'Last chance' as Storm players separate - Sports News - Fanatics - the world's biggest events

'Last chance' as Storm players separate

By Guy Hand 01/10/2008 11:35:15 AM Comments (0)

Players waiting in the Melbourne Storm departure lounge are hoping to leave the club with first-class tickets after Sunday's NRL grand final.

Star centre Israel Folau, retiring stalwart Matt Geyer, hardman Michael Crocker and tough forwards Jeremy Smith and Antonio Kaufusi are among those leaving the club at season's end.

And there's a growing feeling among a group of players galvanised by being displaced northerners in AFL-mad Melbourne and the club's run-ins with officialdom in recent weeks, that this is a last chance to do something special before they go their separate ways.

"It's a special week for us - the last time we play together - and we want to try and make the grand final as special as possible," said Folau, who heads home to Brisbane next season to play for the Broncos on a megabucks deal.

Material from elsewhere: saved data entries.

Neural-network predictions for known or invented materials

[ML-r²SCAN+rVV10] interface between Ba(110) and Ti2N(111) (remark: this method failed a lab check): work of separation = 1.31 J/m²
[ML-r²SCAN+rVV10] interface between Rh(111) and IrO2(100) (remark: this method failed a lab check): work of separation = 2.95 J/m²
[ML-r²SCAN+rVV10] interface between CuPd(110) and N-ended tungsten carbide-structured TaN(10−12) (remark: this method failed a lab check): work of separation = 2.15 J/m²
[ML-r²SCAN+rVV10] interface between Cu3Au(111) and diamond-structured C(111) (remark: this method failed a lab check): work of separation = 1.20 J/m²
[ML-r²SCAN+rVV10] interface between Al3Sc(111) and BaWO4(101) (remark: this method failed a lab check): work of separation = 0.57 J/m²
[ML-r²SCAN+rVV10] Ba(110) on VB(111) (CrB structure) (remark: this method failed a lab check): work of separation = 2.03 J/m²
[ML-r²SCAN+rVV10] interface between Bi(0001) and ScPO4(100) (remark: this method failed a lab check): work of separation = 0.30 J/m²
[ML-r²SCAN+rVV10] interface between Ga(010) and MgWO4(010) (remark: this method failed a lab check): work of separation = 0.47 J/m²
[ML-r²SCAN+rVV10] Fe(110) on MoSi2(001) (molybdenum disilicide structure) (remark: this method failed a lab check): work of separation = 4.28 J/m²
[ML-r²SCAN+rVV10] interface between Ca(001) and KTaO3(110) (remark: this method failed a lab check): work of separation = 1.64 J/m²
[ML-r²SCAN+rVV10] Cu3Au(111) on GaN(11−20) (wurtzite structure) (remark: this method failed a lab check): work of separation = 1.68 J/m²
[ML-r²SCAN+rVV10] interface between Au(001) and B-ended VB2(0001) (remark: this method failed a lab check): work of separation = 2.54 J/m²
[ML-r²SCAN+rVV10] interface between Rh(111) and N-ended tungsten carbide-structured TaN(0001) (remark: this method failed a lab check): work of separation = 3.37 J/m²
[ML-r²SCAN+rVV10] Al3Sc(111) on NbO(110) (niobium monoxide structure) (remark: this method failed a lab check): work of separation = 2.71 J/m²
[ML-r²SCAN+rVV10] interface between Rh(111) and Ni2Si(101) (remark: this method failed a lab check): work of separation = 4.51 J/m²
[ML-r²SCAN+rVV10] Al(001) on TiN(001) (rock salt structure) (remark: this method failed a lab check): work of separation = 1.39 J/m²
[ML-r²SCAN+rVV10] interface between AgMg(110) and BiOCl(001) (remark: this method failed a lab check): work of separation = 0.38 J/m²
[ML-r²SCAN+rVV10] interface between Pt3Sn(111) and CoSi(001) (remark: this method failed a lab check): work of separation = 3.24 J/m²
[ML-r²SCAN+rVV10] interface between Sr(111) and β-gallia-structured Ga2O3(100) (remark: this method failed a lab check): work of separation = 1.32 J/m²
[ML-r²SCAN+rVV10] interface between Ir(001) and N-ended MoN(11−20) (remark: this method failed a lab check): work of separation = 3.11 J/m²
[ML-r²SCAN+rVV10] interface between W(110) and GaPO4(01−12) (remark: this method failed a lab check): work of separation = 1.83 J/m²
[ML-r²SCAN+rVV10] interface between Na(110) and Mo-ended MoC(0001) (remark: this method failed a lab check): work of separation = 1.30 J/m²
[ML-r²SCAN+rVV10] CuZn(110) on Y2Si2O7(110) (thortveitite structure) (remark: this method failed a lab check): work of separation = 0.80 J/m²
[ML-r²SCAN+rVV10] interface between Tl(0001) and Hf-ended SrHfO3(101) (remark: this method failed a lab check): work of separation = 0.66 J/m²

"I'm not sure how I'm going to cope with that (leaving), but it's going to be pretty special if we win two grand finals.

"It's going to be pretty hard leaving the club. It's hard to think about, and it's hard not to think about. They've done so much for me."

Crocker heads for a lucrative deal in England after a career-defining stint in Melbourne, and wants nothing more than to make it back-to-back premierships before he leaves.

"It does motivate you. You never have the chance to play with that exact playing group again," he said.

"To have the chance to go out with a grand final win with a group of players you basically call your brothers, it'd be nice."

Most of Melbourne's players point to the added spur of winning the grand final for Geyer, the Storm's last remaining foundation player, who brings down the curtain on his decade in Melbourne win or lose against Manly on Sunday.

Geyer is aiming for his third premiership with the club, having played in the 1999 grand final win as well as last year's.

"We like to think of ourselves as a tight-knit unit, and I don't think there's one definitive thing that's brought us together," Geyer said.

"Most of us have been together for six years. Over those six years, you put little pieces of the puzzle together and you hope it comes together on the day."